Both the line with "TiWC2 (space group" and the line with "Hg2Cd3SeTe4 (space group" in the records below must appear in the output, along with every line between them, exactly and with nothing added.

--- Data in this exercise ---

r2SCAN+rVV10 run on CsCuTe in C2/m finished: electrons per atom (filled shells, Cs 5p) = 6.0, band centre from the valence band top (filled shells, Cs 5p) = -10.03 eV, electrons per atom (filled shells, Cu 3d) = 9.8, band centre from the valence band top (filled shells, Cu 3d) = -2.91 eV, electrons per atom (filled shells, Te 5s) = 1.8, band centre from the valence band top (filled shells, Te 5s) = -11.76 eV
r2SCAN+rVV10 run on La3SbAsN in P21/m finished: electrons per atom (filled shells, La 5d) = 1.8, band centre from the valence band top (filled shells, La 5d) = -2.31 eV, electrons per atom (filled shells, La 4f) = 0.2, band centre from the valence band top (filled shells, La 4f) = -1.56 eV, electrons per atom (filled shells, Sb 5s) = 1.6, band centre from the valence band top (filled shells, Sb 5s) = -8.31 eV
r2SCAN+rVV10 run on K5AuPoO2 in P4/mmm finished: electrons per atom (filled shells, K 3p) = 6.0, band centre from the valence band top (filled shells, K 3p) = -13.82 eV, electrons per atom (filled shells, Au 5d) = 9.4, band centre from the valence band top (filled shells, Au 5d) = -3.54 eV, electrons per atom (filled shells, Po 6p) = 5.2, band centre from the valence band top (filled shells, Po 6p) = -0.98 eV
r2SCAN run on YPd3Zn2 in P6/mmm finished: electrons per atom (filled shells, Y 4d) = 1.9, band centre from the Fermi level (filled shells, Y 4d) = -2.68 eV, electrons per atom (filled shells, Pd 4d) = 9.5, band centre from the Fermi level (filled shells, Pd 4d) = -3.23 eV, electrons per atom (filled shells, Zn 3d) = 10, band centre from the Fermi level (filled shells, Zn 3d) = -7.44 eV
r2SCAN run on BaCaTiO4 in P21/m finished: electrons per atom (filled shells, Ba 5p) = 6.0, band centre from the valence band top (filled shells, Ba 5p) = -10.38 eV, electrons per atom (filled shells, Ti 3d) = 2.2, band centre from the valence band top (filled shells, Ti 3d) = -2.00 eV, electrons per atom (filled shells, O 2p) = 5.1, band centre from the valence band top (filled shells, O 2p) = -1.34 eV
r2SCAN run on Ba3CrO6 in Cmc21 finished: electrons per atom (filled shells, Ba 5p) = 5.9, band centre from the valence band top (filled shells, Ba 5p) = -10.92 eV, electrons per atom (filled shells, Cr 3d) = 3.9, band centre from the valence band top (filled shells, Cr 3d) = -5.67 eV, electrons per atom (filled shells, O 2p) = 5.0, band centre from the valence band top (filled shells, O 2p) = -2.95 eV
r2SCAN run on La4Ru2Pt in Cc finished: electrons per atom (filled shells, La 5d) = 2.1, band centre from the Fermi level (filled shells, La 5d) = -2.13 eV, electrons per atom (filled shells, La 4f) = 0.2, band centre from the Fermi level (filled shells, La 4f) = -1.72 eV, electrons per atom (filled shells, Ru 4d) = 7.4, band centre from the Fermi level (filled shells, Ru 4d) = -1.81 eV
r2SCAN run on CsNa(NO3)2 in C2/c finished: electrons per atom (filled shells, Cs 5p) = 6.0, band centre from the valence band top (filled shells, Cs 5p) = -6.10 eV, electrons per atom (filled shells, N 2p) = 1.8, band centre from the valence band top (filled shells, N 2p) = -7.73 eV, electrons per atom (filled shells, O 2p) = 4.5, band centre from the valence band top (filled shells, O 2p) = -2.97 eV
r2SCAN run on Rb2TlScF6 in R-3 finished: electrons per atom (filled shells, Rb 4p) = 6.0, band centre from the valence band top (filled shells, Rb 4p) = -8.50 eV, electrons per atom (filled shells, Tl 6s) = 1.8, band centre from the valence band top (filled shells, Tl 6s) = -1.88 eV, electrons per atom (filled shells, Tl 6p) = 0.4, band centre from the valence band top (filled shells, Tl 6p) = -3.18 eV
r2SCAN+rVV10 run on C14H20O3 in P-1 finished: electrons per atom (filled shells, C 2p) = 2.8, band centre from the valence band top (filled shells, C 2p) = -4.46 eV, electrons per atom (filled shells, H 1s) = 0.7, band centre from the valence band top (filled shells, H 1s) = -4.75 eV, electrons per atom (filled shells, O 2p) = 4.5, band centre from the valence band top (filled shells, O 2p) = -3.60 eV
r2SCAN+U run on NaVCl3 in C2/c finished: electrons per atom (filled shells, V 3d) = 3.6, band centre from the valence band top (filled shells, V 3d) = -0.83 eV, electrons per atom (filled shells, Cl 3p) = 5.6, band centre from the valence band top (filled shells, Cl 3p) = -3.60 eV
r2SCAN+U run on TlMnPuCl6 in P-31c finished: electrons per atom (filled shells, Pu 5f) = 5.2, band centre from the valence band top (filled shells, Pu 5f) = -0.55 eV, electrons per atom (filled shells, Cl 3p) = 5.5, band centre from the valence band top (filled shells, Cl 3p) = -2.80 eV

---
--- Data in this exercise ---

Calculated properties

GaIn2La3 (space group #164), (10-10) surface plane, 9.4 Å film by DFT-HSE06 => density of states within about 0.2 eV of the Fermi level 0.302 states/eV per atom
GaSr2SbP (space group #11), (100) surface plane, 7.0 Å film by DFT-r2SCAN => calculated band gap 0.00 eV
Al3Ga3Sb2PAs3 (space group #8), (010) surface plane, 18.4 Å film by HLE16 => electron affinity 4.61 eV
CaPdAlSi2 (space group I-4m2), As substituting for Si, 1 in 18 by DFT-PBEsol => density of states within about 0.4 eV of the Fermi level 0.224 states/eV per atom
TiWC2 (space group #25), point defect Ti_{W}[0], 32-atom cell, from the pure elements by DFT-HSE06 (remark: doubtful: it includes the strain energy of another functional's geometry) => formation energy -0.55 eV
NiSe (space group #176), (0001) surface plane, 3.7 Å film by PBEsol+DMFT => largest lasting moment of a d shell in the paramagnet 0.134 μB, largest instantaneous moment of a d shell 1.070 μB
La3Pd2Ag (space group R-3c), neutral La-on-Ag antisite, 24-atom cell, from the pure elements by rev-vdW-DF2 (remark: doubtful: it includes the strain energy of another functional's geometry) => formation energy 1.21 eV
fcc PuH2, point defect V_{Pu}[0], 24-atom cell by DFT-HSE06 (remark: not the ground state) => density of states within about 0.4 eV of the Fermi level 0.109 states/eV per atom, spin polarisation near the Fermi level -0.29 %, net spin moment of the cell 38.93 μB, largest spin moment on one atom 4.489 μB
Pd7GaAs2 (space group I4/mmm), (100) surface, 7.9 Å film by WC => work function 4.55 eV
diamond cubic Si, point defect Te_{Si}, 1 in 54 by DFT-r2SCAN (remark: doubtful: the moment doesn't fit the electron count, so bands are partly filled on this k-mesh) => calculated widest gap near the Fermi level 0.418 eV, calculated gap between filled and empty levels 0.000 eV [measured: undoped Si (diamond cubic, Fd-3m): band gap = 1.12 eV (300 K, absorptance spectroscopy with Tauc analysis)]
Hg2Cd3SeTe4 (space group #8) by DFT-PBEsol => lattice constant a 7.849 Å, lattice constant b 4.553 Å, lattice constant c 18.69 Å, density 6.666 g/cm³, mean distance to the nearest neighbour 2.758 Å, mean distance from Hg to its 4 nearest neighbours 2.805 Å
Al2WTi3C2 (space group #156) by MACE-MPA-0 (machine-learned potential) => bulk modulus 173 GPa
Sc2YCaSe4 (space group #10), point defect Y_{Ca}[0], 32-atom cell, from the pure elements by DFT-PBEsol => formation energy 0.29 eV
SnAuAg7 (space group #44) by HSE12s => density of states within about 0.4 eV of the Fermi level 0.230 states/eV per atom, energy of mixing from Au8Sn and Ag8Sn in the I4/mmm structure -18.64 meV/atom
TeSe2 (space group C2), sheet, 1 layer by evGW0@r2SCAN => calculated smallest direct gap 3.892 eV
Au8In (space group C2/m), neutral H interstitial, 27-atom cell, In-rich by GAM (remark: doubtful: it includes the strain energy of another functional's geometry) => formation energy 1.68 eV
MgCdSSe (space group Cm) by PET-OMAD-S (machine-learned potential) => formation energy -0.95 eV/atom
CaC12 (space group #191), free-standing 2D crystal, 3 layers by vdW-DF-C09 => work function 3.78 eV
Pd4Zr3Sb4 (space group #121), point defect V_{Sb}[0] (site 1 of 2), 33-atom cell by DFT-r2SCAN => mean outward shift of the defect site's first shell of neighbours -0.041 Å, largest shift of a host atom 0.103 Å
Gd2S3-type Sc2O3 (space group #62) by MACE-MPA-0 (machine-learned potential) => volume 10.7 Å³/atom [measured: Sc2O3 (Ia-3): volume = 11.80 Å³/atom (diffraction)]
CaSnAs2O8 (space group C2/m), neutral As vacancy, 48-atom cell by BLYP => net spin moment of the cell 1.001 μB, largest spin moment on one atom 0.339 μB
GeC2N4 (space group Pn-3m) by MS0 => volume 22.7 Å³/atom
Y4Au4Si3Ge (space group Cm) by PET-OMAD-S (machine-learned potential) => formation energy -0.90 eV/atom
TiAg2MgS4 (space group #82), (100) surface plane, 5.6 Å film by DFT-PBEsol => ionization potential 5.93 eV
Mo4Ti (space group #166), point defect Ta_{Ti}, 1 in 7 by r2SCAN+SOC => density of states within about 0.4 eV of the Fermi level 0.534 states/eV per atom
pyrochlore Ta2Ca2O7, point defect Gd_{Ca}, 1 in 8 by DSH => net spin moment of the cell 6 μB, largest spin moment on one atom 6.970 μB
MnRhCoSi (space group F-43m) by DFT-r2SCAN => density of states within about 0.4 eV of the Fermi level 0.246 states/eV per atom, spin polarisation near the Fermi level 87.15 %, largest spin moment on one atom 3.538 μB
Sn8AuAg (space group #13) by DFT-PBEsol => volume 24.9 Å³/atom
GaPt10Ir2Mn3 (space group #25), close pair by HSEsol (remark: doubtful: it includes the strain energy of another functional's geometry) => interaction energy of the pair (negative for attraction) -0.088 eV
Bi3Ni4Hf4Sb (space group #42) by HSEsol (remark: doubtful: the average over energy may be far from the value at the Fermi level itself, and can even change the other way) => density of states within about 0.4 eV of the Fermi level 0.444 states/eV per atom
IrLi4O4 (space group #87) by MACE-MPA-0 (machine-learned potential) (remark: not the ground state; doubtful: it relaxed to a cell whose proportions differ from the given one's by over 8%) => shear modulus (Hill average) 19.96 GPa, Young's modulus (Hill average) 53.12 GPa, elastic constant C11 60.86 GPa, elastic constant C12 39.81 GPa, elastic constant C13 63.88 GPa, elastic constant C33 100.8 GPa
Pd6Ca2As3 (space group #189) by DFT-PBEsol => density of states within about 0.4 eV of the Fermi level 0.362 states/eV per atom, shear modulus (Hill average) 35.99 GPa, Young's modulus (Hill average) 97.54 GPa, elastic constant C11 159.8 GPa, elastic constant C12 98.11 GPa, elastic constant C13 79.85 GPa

---

> _Result of this task_:
TiWC2 (space group #25), point defect Ti_{W}[0], 32-atom cell, from the pure elements by DFT-HSE06 (remark: doubtful: it includes the strain energy of another functional's geometry) => formation energy -0.55 eV
NiSe (space group #176), (0001) surface plane, 3.7 Å film by PBEsol+DMFT => largest lasting moment of a d shell in the paramagnet 0.134 μB, largest instantaneous moment of a d shell 1.070 μB
La3Pd2Ag (space group R-3c), neutral La-on-Ag antisite, 24-atom cell, from the pure elements by rev-vdW-DF2 (remark: doubtful: it includes the strain energy of another functional's geometry) => formation energy 1.21 eV
fcc PuH2, point defect V_{Pu}[0], 24-atom cell by DFT-HSE06 (remark: not the ground state) => density of states within about 0.4 eV of the Fermi level 0.109 states/eV per atom, spin polarisation near the Fermi level -0.29 %, net spin moment of the cell 38.93 μB, largest spin moment on one atom 4.489 μB
Pd7GaAs2 (space group I4/mmm), (100) surface, 7.9 Å film by WC => work function 4.55 eV
diamond cubic Si, point defect Te_{Si}, 1 in 54 by DFT-r2SCAN (remark: doubtful: the moment doesn't fit the electron count, so bands are partly filled on this k-mesh) => calculated widest gap near the Fermi level 0.418 eV, calculated gap between filled and empty levels 0.000 eV [measured: undoped Si (diamond cubic, Fd-3m): band gap = 1.12 eV (300 K, absorptance spectroscopy with Tauc analysis)]
Hg2Cd3SeTe4 (space group #8) by DFT-PBEsol => lattice constant a 7.849 Å, lattice constant b 4.553 Å, lattice constant c 18.69 Å, density 6.666 g/cm³, mean distance to the nearest neighbour 2.758 Å, mean distance from Hg to its 4 nearest neighbours 2.805 Å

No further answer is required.